Hello @postwick ,
This is by design. There is no support for Fuzzy Selectors in UI Explorer and as such we can only open the regular Selector.
When both Selector and Fuzzy selector targets are selected, the Open in UI Explorer button is shown only for the Selector target. If we deselect the Selector target, the associated UI Explorer button is disabled, and the button is shown for the Fuzzy selector.
With this approach, the user is given a chance to open the selector in UI Explorer and auto-update the corresponding Fuzzy selector.
As we can see from the attached screenshots, if the Selector was changed by removing the id attribute and adding the innertext attribute, the Fuzzy selector has been updated as well.
This is in fact the selector you can see when the “Strict selector” check-box is checked (together with the Window selector<html app='chrome.exe' title='...'>):
What I was trying to explain is the fact that UI Explorer opens the Strict selector (even when the “Strict selector” check-box is unchecked), because there is no support for the Fuzzy selector in UI Explorer.
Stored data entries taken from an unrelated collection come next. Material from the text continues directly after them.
Relaxed structures: ScMoO4F

Films of ScMoO4F were cut with (001) or (110) faces. Each has the bulk's composition, and bare surfaces. Indices refer to the conventional cell of the ordered crystal (C2/m). The in-plane lattice was held at the bulk's, and all atoms relaxed.

ScMoO4F (C2/m), relaxed in PBEsol:
{"group": "C2/m", "cell": {"a": 9.193, "b": 7.021, "c": 8.581, "beta": 120.51}, "sites": [["F", "4i", 0.0834, 0, 0.9219], ["Mo", "4i", 0.1317, 0.5, 0.3023], ["O", "4i", 0.0784, 0.5, 0.7437], ["O", "4i", 0.23, 0, 0.4612], ["O", "8j", 0.168, 0.2952, 0.2083], ["Sc", "4i", 0.1731, 0, 0.1921]]}

ScMoO4F (C2/m), relaxed in r2SCAN:
{"group": "C2/m", "cell": {"a": 9.132, "b": 7.046, "c": 8.26, "beta": 118.77}, "sites": [["F", "4i", 0.0756, 0, 0.9076], ["Mo", "4i", 0.1355, 0.5, 0.2946], ["O", "4i", 0.0744, 0.5, 0.7519], ["O", "4i", 0.2322, 0, 0.464], ["O", "8j", 0.1734, 0.296, 0.1975], ["Sc", "4i", 0.178, 0, 0.1868]]}

ScMoO4F (C2/m), relaxed in r2SCAN+D3(BJ) (doubtful: it relaxed to a cell whose proportions differ from the given one's by over 8%):
{"group": "C2/m", "cell": {"a": 8.987, "b": 7.04, "c": 7.993, "beta": 117.2}, "sites": [["F", "4i", 0.0725, 0, 0.8984], ["Mo", "4i", 0.1409, 0.5, 0.2915], ["O", "4i", 0.0691, 0.5, 0.7495], ["O", "4i", 0.2262, 0, 0.464], ["O", "8j", 0.1774, 0.2958, 0.189], ["Sc", "4i", 0.1802, 0, 0.1829]]}

The (001) surface of ScMoO4F (C2/m), 14.8 Å film, relaxed in HSE06:
28
Lattice="5.7956 -0.0074 0 -1.5318 5.5895 0 0 0 26.6327" pbc="T T F"
F -1.446 5.524 5.884
Sc -0.646 4.913 7.404
O 0.99 3.664 7.493
O 2.117 1.012 7.613
O 3.845 3.274 7.613
Mo 2.294 2.668 8.124
O -1.372 5.467 9.302
O 2.231 2.715 9.877
Mo -1.23 5.359 11.049
O 0.129 4.321 11.418
O 0.573 1.358 11.724
O 3.104 4.672 11.724
Sc 1.735 3.094 11.869
F 3.2 1.975 12.756
F 1.446 3.315 13.877
Sc 2.911 2.196 14.763
O 1.542 0.618 14.909
O 4.073 3.932 14.909
O 4.517 0.969 15.214
Mo -1.452 5.528 15.584
O 2.415 2.575 16.756
O -1.309 5.42 17.33
Mo 2.352 2.623 18.508
O 0.801 2.016 19.02
O 2.529 4.279 19.02
O 3.656 1.627 19.14
Sc 5.292 0.378 19.229
F -1.236 5.363 20.748

The (001) surface of ScMoO4F (C2/m), 14.8 Å film, relaxed in PBEsol:
28
Lattice="5.7836 -0.0001 0 -1.5215 5.5799 0 0 0 26.6327" pbc="T T F"
F -1.41 5.495 5.908
Sc -0.62 4.891 7.433
O 1.011 3.645 7.485
O 2.146 0.975 7.645
O 3.886 3.253 7.645
Mo 2.315 2.65 8.15
O -1.381 5.472 9.298
O 2.233 2.712 9.913
Mo -1.235 5.361 11.058
O 0.133 4.316 11.431
O 0.558 1.381 11.744
O 3.077 4.678 11.744
Sc 1.731 3.096 11.889
F 3.202 1.972 12.744
F 1.441 3.317 13.889
Sc 2.913 2.193 14.744
O 1.566 0.611 14.889
O 4.085 3.908 14.889
O 4.51 0.973 15.202
Mo -1.427 5.508 15.575
O 2.41 2.577 16.72
O -1.281 5.397 17.335
Mo 2.328 2.639 18.483
O 0.758 2.036 18.988
O 2.498 4.313 18.988
O 3.632 1.643 19.147
Sc 5.263 0.398 19.2
F -1.252 5.374 20.725

The (001) surface of ScMoO4F (C2/m), 14.8 Å film, relaxed in r2SCAN:
28
Lattice="5.7659 0.0287 0 -1.4891 5.5703 0 0 0 26.6327" pbc="T T F"
F 5.646 0.12 6.047
O 0.895 3.749 7.532
Sc -0.748 5.004 7.518
O 2.024 1.081 7.715
O 3.766 3.361 7.715
Mo 2.193 2.758 8.208
O -1.488 5.569 9.402
O 2.095 2.833 9.971
Mo -1.348 5.463 11.164
O 0.017 4.42 11.551
O 0.417 1.487 11.854
O 2.952 4.806 11.854
Sc 1.627 3.19 11.962
F 3.166 2.015 12.646
F 1.489 3.295 13.987
Sc 3.028 2.12 14.671
O 1.703 0.504 14.779
O 4.238 3.823 14.779
O 4.638 0.89 15.082
Mo -1.252 5.389 15.468
O 2.56 2.477 16.662
O -1.112 5.282 17.23
Mo 2.462 2.552 18.424
O 0.889 1.949 18.918
O 2.631 4.229 18.918
Sc 5.403 0.306 19.114
O 3.76 1.561 19.1
F -0.991 5.19 20.586

The (001) surface of ScMoO4F (C2/m), 14.8 Å film, relaxed in r2SCAN+D3(BJ):
28
Lattice="5.7075 0.07 0 -1.434 5.5249 0 0 0 26.6327" pbc="T T F"
F 5.508 0.222 6.129
O 0.891 3.749 7.566
Sc -0.755 5.007 7.583
O 2.01 1.084 7.787
O 3.756 3.37 7.787
Mo 2.178 2.766 8.265
O 5.606 0.147 9.439
O 2.058 2.858 10.024
Mo -1.387 5.489 11.201
O -0.021 4.446 11.574
O 0.337 1.548 11.906
O 2.869 4.862 11.906
Sc 1.581 3.222 12.002
F 3.14 2.031 12.606
F 1.506 3.279 14.027
Sc 3.065 2.088 14.631
O 1.777 0.448 14.727
O 4.309 3.762 14.727
O 4.667 0.865 15.059
Mo -1.109 5.276 15.431
O 2.588 2.453 16.608
O -0.96 5.163 17.193
Mo 2.468 2.544 18.367
O 0.89 1.94 18.845
O 2.636 4.226 18.845
Sc 5.401 0.304 19.049
O 3.755 1.561 19.066
F -0.862 5.088 20.504

The (110) surface of ScMoO4F (C2/m), 10.5 Å film, relaxed in HSE06:
28
Lattice="5.7929 0.0271 0 -2.2879 7.927 0 0 0 22.6315" pbc="T T F"
F 5.477 1.029 5.356
Sc 5.266 1.798 6.992
O -0.265 3.733 7.014
O -0.397 6.577 7.394
O 3.558 1.403 7.981
Mo -0.129 5.108 8.169
O 0.741 1.239 8.464
O 1.489 5.123 8.883
Mo 2.322 1.309 9.235
O -1.347 4.861 9.429
O 2.392 2.773 10.162
O 0.298 7.9 10.318
Sc 2.722 4.863 10.498
F 2.86 6.837 10.944
F 1.084 5.258 11.687
Sc 1.222 7.231 12.134
O 3.646 4.195 12.313
O 3.84 1.395 12.469
O -0.501 7.206 13.203
Mo 3.91 2.858 13.396
O 2.455 6.971 13.749
O -0.301 2.901 14.167
Mo -1.72 6.959 14.462
O 2.674 2.764 14.65
O -1.451 5.49 15.238
O 0.704 0.407 15.618
Sc 0.966 2.369 15.639
F 0.755 3.138 17.276

The (110) surface of ScMoO4F (C2/m), 10.5 Å film, relaxed in PBEsol:
28
Lattice="5.7836 -0.0001 0 -2.3218 7.8516 0 0 0 22.6315" pbc="T T F"
F -0.139 1.333 5.318
Sc -0.494 2.028 6.962
O -0.33 4.012 7.019
O -0.303 6.864 7.664
O 3.594 1.423 7.831
Mo -0.085 5.278 8.285
O 0.729 1.425 8.422
O 1.56 5.118 8.924
Mo 2.365 1.286 9.109
O -1.272 4.958 9.565
O 2.554 2.739 10.06
O 0.285 7.818 10.258
Sc 2.755 4.8 10.568
F 2.824 6.789 10.975
F 1.057 5.156 11.657
Sc 1.126 7.145 12.064
O 3.596 4.127 12.373
O 3.649 1.354 12.571
O -0.631 6.987 13.066
Mo 3.838 2.807 13.523
O 2.321 6.827 13.707
O -0.31 2.668 14.209
Mo -1.818 6.667 14.347
O 2.609 2.67 14.801
O 4.184 5.081 14.968
O 0.749 0.081 15.613
Sc 0.913 2.065 15.67
F 0.558 2.761 17.313

The (110) surface of ScMoO4F (C2/m), 10.5 Å film, relaxed in r2SCAN:
28
Lattice="5.7659 -0.1139 0 -2.4691 7.6865 0 0 0 22.6315" pbc="T T F"
F 5.377 0.921 5.369
Sc 5.123 1.736 6.984
O -0.343 3.826 6.983
O -0.452 6.666 7.622
O 3.361 1.44 7.888
Mo -0.173 5.096 8.254
O 0.516 1.197 8.494
O 1.476 4.995 8.897
Mo 2.164 1.147 9.166
O -1.367 4.724 9.516
O 2.264 2.565 10.183
O 0.062 7.492 10.254
Sc 2.647 4.617 10.558
F 2.706 6.602 10.978
F 0.928 4.945 11.654
Sc 0.987 6.93 12.073
O 3.839 1.296 12.449
O 3.572 4.056 12.377
O -0.765 6.938 13.115
Mo 3.939 2.714 13.465
O 2.158 6.552 13.735
O -0.178 2.778 14.138
Mo -1.959 6.566 14.378
O 2.742 2.421 14.743
O 4.086 4.882 15.01
O 0.68 0.149 15.648
Sc 0.98 2.125 15.648
F 0.726 2.94 17.262

The (110) surface of ScMoO4F (C2/m), 10.5 Å film, relaxed in r2SCAN+D3(BJ):
28
Lattice="5.7039 -0.2039 0 -2.5672 7.553 0 0 0 22.6315" pbc="T T F"
F 5.021 0.558 5.481
O -0.382 3.625 6.981
Sc 4.888 1.473 7.055
O -0.582 6.465 7.599
O 3.106 1.467 7.972
Mo -0.26 4.909 8.242
O 0.303 0.986 8.582
O 1.391 4.856 8.887
Mo 1.953 1.044 9.252
O -1.45 4.505 9.501
O 1.975 2.425 10.325
O -0.113 7.24 10.262
Sc 2.52 4.455 10.563
F 2.6 6.434 10.968
F 0.805 4.795 11.664
Sc 0.885 6.774 12.069
O 3.997 1.252 12.307
O 3.518 3.989 12.37
O -0.849 6.928 13.131
Mo 4.019 2.632 13.379
O 2.014 6.373 13.745
O -0.035 2.894 14.049
Mo -2.038 6.524 14.389
O 2.867 2.209 14.659
O 3.987 4.764 15.033
Sc 1.085 2.204 15.576
O 0.651 0.255 15.65
F 0.951 3.118 17.15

The type, class, and aaname properties are part of the Fuzzy selector. That’s why they do not appear in the selector displayed in UI Explorer.
After editing the selector in UI Explorer and saving the changes, the displayed Fuzzy selector includes also the changes applied to the Strict selector.
This is very confusing and not intuitive. If you can’t edit the Fuzzy selector then there shouldn’t be a UI Explorer icon next to it, or UI Explorer should be updated to support Fuzzy selectors.
And I’m not sure why type, class, and aaname are not displayed, they’re not special selectors like checktext. They’re just regular attributes that can be used in a strict selector, too.